For each OPA policy, you can customize the following fields in the Insights UI:
This is a great, non-invasive way to get started with OPA. Rather than enforcing policies that you have yet to tune, you can have them run passively on your existing resources to see what they might affect. This is also a great way to run nice-to-have policies — things that shouldn’t necessarily prevent a deployment, but that you still want to have eyes on.
The Open Policy Agent team provides some great open source solutions for running Rego policies in a variety of contexts, like Gatekeeper (their Admission Controller) and Conftest (a CLI for checking YAML files). But a SaaS platform like Fairwinds Insights can provide a much more seamless, unified experience for managing OPA at scale.

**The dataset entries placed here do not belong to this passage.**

Relaxed structures from a DFT study of C on O's site in Ga2O3 (C2/m)

They can include metastable forms and reference structures, such as a clean host or a free molecule. Learned potentials proposed many of the starting structures, and made any amorphous part.

A periodic cell (CGa32O47, charge -1, atomic moments summing to 0.7 μB), relaxed in r2SCAN:
80
Lattice="7.5168 1.5199 -5.6385 -6.1282 7.5993 -0.0024 4.7396 7.5993 5.6432" pbc="T T T"
O 3.426 6.005 -5.266
Ga 5.293 3.048 -4.59
Ga 5.318 6.074 -4.599
O 7.155 3.056 -4.193
O 1.015 7.569 -4.194
Ga 8.232 4.528 -3.986
Ga 2.084 6.09 -3.983
Ga 2.07 9.11 -3.979
O 4.928 1.523 -3.443
O 4.921 4.569 -3.428
O 4.984 7.602 -3.446
O 2.572 3.023 -2.186
O 2.568 6.08 -2.205
O 8.695 7.599 -2.216
O 2.516 9.116 -2.174
O 2.586 12.155 -2.208
Ga 5.429 4.564 -1.67
Ga -0.687 6.066 -1.696
Ga 5.425 7.601 -1.669
Ga -0.665 9.129 -1.695
Ga 5.426 10.631 -1.67
O 0.316 4.548 -1.403
O 6.431 6.083 -1.386
O 0.292 7.59 -1.374
O 6.426 9.116 -1.374
O 0.307 10.659 -1.368
O 6.41 12.154 -1.363
Ga 8.336 6.077 -1.06
Ga 8.336 9.119 -1.053
Ga 2.236 1.492 -1.001
Ga 2.216 4.558 -1.044
Ga 2.198 7.597 -1.044
Ga 2.204 10.64 -1.045
O 4.107 4.586 -0.358
O -1.948 6.016 -0.35
O 4.094 7.606 -0.357
O 10.215 9.118 -0.354
O -1.937 9.189 -0.357
O 4.093 10.636 -0.357
O 4.086 13.671 -0.361
O 2.034 6.092 0.349
C -4.146 7.592 0.303
O 8.16 7.6 0.33
O 2.031 12.162 0.348
O 2.051 3.109 0.364
O 2.032 9.122 0.37
O 8.153 10.626 0.36
Ga 3.925 6.086 1.044
Ga -2.175 7.606 0.986
Ga -2.187 10.649 1.027
Ga 3.924 12.154 1.034
Ga 3.915 9.123 1.053
Ga 3.894 15.19 1.05
O -0.287 4.537 1.387
O 5.836 6.092 1.353
O -0.284 7.604 1.38
O 5.824 9.131 1.359
O -0.28 10.673 1.403
O 5.826 12.154 1.387
Ga 0.694 6.069 1.649
Ga 6.83 7.615 1.652
Ga 0.693 9.135 1.665
Ga 6.832 10.64 1.687
Ga 0.722 12.19 1.688
O 3.564 4.563 2.19
O 3.56 7.602 2.201
O -2.523 9.128 2.192
O 3.544 10.646 2.2
O 3.525 13.654 2.193
O 1.163 9.129 3.441
O 1.255 15.202 3.372
O 1.168 12.18 3.467
Ga 4.039 7.596 3.981
Ga 4.031 10.641 3.975
Ga -2.106 12.149 3.961
O 5.024 9.125 4.221
O -1.118 13.662 4.216
Ga 0.804 10.645 4.608
Ga 0.826 13.709 4.647
O 2.704 10.624 5.285

A periodic cell (CGa32O47, charge +1, atomic moments summing to 2.1 μB), relaxed in r2SCAN:
80
Lattice="7.5168 1.5199 -5.6385 -6.1282 7.5993 -0.0024 4.7396 7.5993 5.6432" pbc="T T T"
O 3.429 6.087 -5.311
Ga 5.276 3.048 -4.598
Ga 5.317 6.073 -4.6
O 7.183 3.069 -4.241
O 1.056 7.579 -4.236
Ga 8.231 4.568 -3.979
Ga 2.113 6.084 -3.983
Ga 1.926 9.125 -3.835
O 4.947 1.52 -3.434
O 4.933 4.569 -3.44
O 4.97 7.604 -3.447
O 2.59 3.086 -2.243
O 2.579 6.105 -2.207
O 8.713 7.591 -2.198
O 2.57 9.124 -2.153
Relaxed structures: InGa2Al2Sb5

In InGa2Al2Sb5, one Sb atom in 15 (next to 1 Al and 3 In) was replaced by Ge, Se or Te. All runs used one cell of 30 atoms, in which the atoms and the lattice relaxed.

InGa2Al2Sb5 (Cm), relaxed in PBE (VASP):
{"group": "Cm", "cell": {"a": 7.722, "b": 4.463, "c": 18.426, "beta": 98.02}, "sites": [["Al", "2a", 0.1981, 0, 0.5937], ["Al", "2a", 0.2992, 0.5, 0.3975], ["Ga", "2a", 0.0022, 0, 0.0063], ["Ga", "2a", 0.4005, 0, 0.2015], ["In", "2a", 0.1007, 0.5, 0.8024], ["Sb", "2a", 0.0512, 0, 0.1536], ["Sb", "2a", 0.1528, 0.5, 0.9586], ["Sb", "2a", 0.2467, 0, 0.741], ["Sb", "2a", 0.3488, 0.5, 0.5458], ["Sb", "2a", 0.4498, 0, 0.3496]]}

Ge substituting for Sb (next to 1 Al and 3 In) in InGa2Al2Sb5 (Cm), 1 in 15, relaxed in PBE (VASP):
30
Lattice="0 7.6795 0.0271 6.6585 3.8398 0.0136 0 -2.6241 -18.1" pbc="T T T"
Ga 2.219 1.214 -18.007
Ga 0.005 5.066 -17.992
Ga 4.434 5.066 -17.992
Sb 2.219 1.237 -15.311
Sb 4.441 5.073 -15.298
Sb 6.656 8.912 -15.285
Ga 0 2.509 -14.433
Ga 4.439 2.509 -14.433
Ga 2.219 6.347 -14.426
Sb 4.44 2.518 -11.738
Sb 2.219 6.356 -11.728
Sb 6.658 6.358 -11.725
Al 0.003 -0.046 -10.873
Al 2.219 3.79 -10.858
Al 4.436 7.633 -10.846
Sb 0.012 -0.034 -8.177
Sb 2.219 3.786 -8.161
Sb 4.427 7.646 -8.15
Al -0.001 5.074 -7.297
Al 4.44 5.074 -7.297
Al 2.219 1.231 -7.218
Ge 2.219 1.281 -4.723
Sb 0 5.117 -4.615
Sb 4.439 5.117 -4.615
In 0.149 2.456 -3.655
In 4.29 2.456 -3.655
In 2.219 6.554 -3.641
Sb 4.44 2.573 -0.789
Sb 2.219 6.413 -0.772
Sb 6.657 6.413 -0.776

Se substituting for Sb (next to 1 Al and 3 In) in InGa2Al2Sb5 (Cm), 1 in 15, relaxed in PBE (VASP):
30
Lattice="0 7.7481 -0.0051 6.6995 3.874 -0.0026 0 -2.5704 -18.0794" pbc="T T T"
Ga 2.233 1.319 -17.982
Ga 4.483 5.171 -17.989
Ga 6.683 9.045 -17.992
Sb 2.233 1.307 -15.288
Sb 4.47 5.168 -15.297
Sb 6.695 9.042 -15.3
Ga 4.471 2.593 -14.456
Ga 2.233 6.465 -14.47
Ga 6.695 6.467 -14.458
Sb 2.233 6.456 -11.754
Sb 4.476 2.595 -11.747
Sb 6.69 6.47 -11.75
Al 0.016 0.017 -10.898
Al 2.233 3.869 -10.901
Al 4.451 7.765 -10.903
Sb 0.016 0.013 -8.184
Sb 2.233 3.858 -8.186
Sb 4.451 7.761 -8.189
Al 0 5.171 -7.375
Al 4.466 5.171 -7.375
Al 2.233 1.297 -7.265
Se 2.233 1.298 -4.724
Sb 0.005 5.167 -4.697
Sb 4.461 5.167 -4.697
In 0.026 2.57 -3.59
In 4.44 2.57 -3.59
In 2.233 6.502 -3.585
Sb 0.028 2.565 -0.743
Sb 4.439 2.565 -0.743
Sb 2.233 6.488 -0.738

Te substituting for Sb (next to 1 Al and 3 In) in InGa2Al2Sb5 (Cm), 1 in 15, relaxed in PBE (VASP):
30
Lattice="0 7.7919 -0.0073 6.7247 3.896 -0.0037 0 -2.5798 -18.1715" pbc="T T T"
Ga 4.498 5.209 -18.051
Ga 6.71 9.105 -18.055
Ga 2.242 1.327 -18.05
Sb 2.242 1.313 -15.358
Sb 0.001 5.2 -15.362
Sb 4.482 5.2 -15.362
Ga 4.487 2.61 -14.532
Ga 2.242 6.509 -14.535
Ga 6.721 6.506 -14.535
Sb 4.486 2.608 -11.819
Sb 2.242 6.5 -11.82
Sb 6.722 6.504 -11.823
Al 0.005 0.014 -10.983
Al 2.242 3.905 -10.986
Al 4.478 7.806 -10.991
Sb 2.242 3.912 -8.268
Sb 6.721 3.901 -8.269
Sb 4.487 7.797 -8.272
Al 2.242 1.311 -7.469
Al 4.484 5.207 -7.434
Al 6.724 9.103 -7.438
Te 2.242 1.305 -4.726
Sb 0.008 5.196 -4.739
Sb 4.475 5.196 -4.739
In 6.647 6.54 -3.553
In 4.561 2.644 -3.55
In 2.242 6.425 -3.537
Sb 0.015 2.583 -0.709
Sb 4.468 2.583 -0.709
Sb 2.242 6.513 -0.696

One major advantage is the ability to federate out your OPA policies to every cluster in your fleet. With the open source tooling, you’ll need to kubectl apply every new policy to every cluster. Maybe that’s not too much of a strain if you have a couple clusters, but for organizations with dozens to hundreds of clusters, it can become a nightmare. How can you be sure that they’re all running the latest version of every policy? With Fairwinds Insights, you simply upload your policy via the API, and it automatically gets distributed to every cluster in your fleet.
Another advantage is the ability to run the same policies across different contexts. Different open source tools in the OPA suite expect different input formats, so it can be difficult to reuse the same policies in CI that you’re using in Admission Control. But Fairwinds Insights has designed its OPA integration to be consistent across all environments, so if your CI checks pass, you can be sure the Admission Controller won’t complain.
We’re constantly iterating on the Insights platform to provide new features, and we’ve got some great ideas for how to improve our OPA integration in the coming months, especially with respect to dashboarding and alerting.
I’m really excited about the direction Fairwinds Insights is taking by incorporating OPA. It reaffirms our commitment to open standards and to the Kubernetes community, and greatly expands the functionality of our product. When combined with Fairwinds Insights, OPA will give cluster administrators the confidence that their internal policies are being enforced throughout the development and deployment process.